Although he had expected six different people to show up, only me and another woman, who I recognized as a person who was "there" when things are going bad for the destitute of spirit (and sometimes mind). She had her own problems to deal with that day, but was taking some time to help this genleman, who I call "the Rev," because he sometimes babbles about the bible and has introduced himself as the "the Reverend ____ _____," using his real name, which I won't be publishing.
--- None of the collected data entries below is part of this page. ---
{"formula": "PbCu2TeO6", "sg": "P1", "xc": "r²SCAN", "CBM effective mass [m₀]": 2.20}
{"formula": "Na₂SrIrO₄", "sg": "I-4m2, No. 119", "xc": "r²SCAN", "CBM effective mass [m₀]": 23.00}
{"formula": "PtOF2", "sg": "Pca21", "xc": "r2SCAN+rVV10", "CBM effective mass [m₀]": 2.20}
{"formula": "copper(II) tetracyanoborate", "sg": "C2/m, No. 12", "xc": "r2SCAN+rVV10", "CBM effective mass [m₀]": 17.00}
{"formula": "TlBi2O4Br", "sg": "P4/mmm", "xc": "r²SCAN", "CBM effective mass [m₀]": 0.31}
{"formula": "MgAs2Se4", "sg": "C2/m", "xc": "r²SCAN", "CBM effective mass [m₀]": 0.19}
{"formula": "RbPd₂S₃", "sg": "R-3m, No. 166", "xc": "r²SCAN", "CBM effective mass [m₀]": 0.52}
{"formula": "CsPd(SO₄)₂", "sg": "C2/m, No. 12", "xc": "r²SCAN", "CBM effective mass [m₀]": 2.10}
{"formula": "Hf(H₂PO₄)(PO₄)·2H₂O", "sg": "P2₁, No. 4", "xc": "r2SCAN+rVV10", "CBM effective mass [m₀]": 3.90}
{"formula": "Pb₂CuNpS₅", "sg": "Cmc2₁, No. 36", "xc": "r²SCAN", "CBM effective mass [m₀]": 3.20}
{"formula": "CuBr", "sg": "P63/mmc", "xc": "r²SCAN", "CBM effective mass [m₀]": 0.20, "experiment": "CuBr (zincblende, F-43m): electron mass = 0.2 m_e"}
{"formula": "SrLaAgSe₃", "sg": "P2₁/m, No. 11", "xc": "r2SCAN+rVV10", "CBM effective mass [m₀]": 0.54}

So, she gives the Rev a 20 to buy a breakfast, takes his papers and says she has to take a bus and "she'll be right back." It is 8:30. At 9:25, at my instigation, we finally leave, realizing she is not coming back with the papers we gave her to copy. We had told her that we needed to meet someone at 10:00 at the Ashby station, so, we took off. Luckily, she was there, and so was the other person, the owner of a local nightclub, who had a note also guaranteeing the Rev's ability to take care of his dog.

We go to the Oakland courtroom where the Rev has to address charges of animal cruelty, in the opinion of all of his friends unfounded, about some nonsense about him "forcing the dog to drag a cart," which is utter tripe.

Unfortunately, the Rev has a "bullet" in his lung, from some former shooting incident 2o years earlier, and he starts wincing in pain, muttering about the "transmission waves" coming from the top of the building. We sit in the pews for about 2 hours. He practically keels over in the court, and, when finally ready to deal with the judge, is limping along, moaning in pain, and talks incoherently to the judge. "receipt, paper, dog," he says with no connecting language. The judge, a grey haired woman with a sense of humor yet at the same time a surly and "no poppycock" personality, immediately tells the Rev to sit down in the jury box.

After another few minutes, we are escorted outside, where in the corridor, the Rev is informed through his anxiety hyperbole that he has to get finger-printed before any other action can take place. You can see the wincing nature of the DA informing him of these facts in his face. He is trying to be nice to the crazy, incoherent man.

As soon as we get outside, the Rev becomes totally coherent again, and, when we suggest he go into the police station and get his fingers printed, he says, "i will do it on Monday, right now, my stomach hurts too much." We are both at this point exasperated, and finally, I throw up my hands and take off.

The Rev is totally coherent, the courtroom actions in no way reflect on his capability as a person who can take reasonable care of himself and very good care of his dog, and the level of fear that he had that caused him to react in this anxious way is solely due to the harsh nature of the building and the charges leveled against him. On the other hand, I have only so much time to give to folks that won't help themselves, and i'd say it's more than most.

Later, the Rev bought me a lemonade and thanked me for showing up and showing the DA that others besides himself respected his ability to take care of himself and the dog. So, I hope I helped.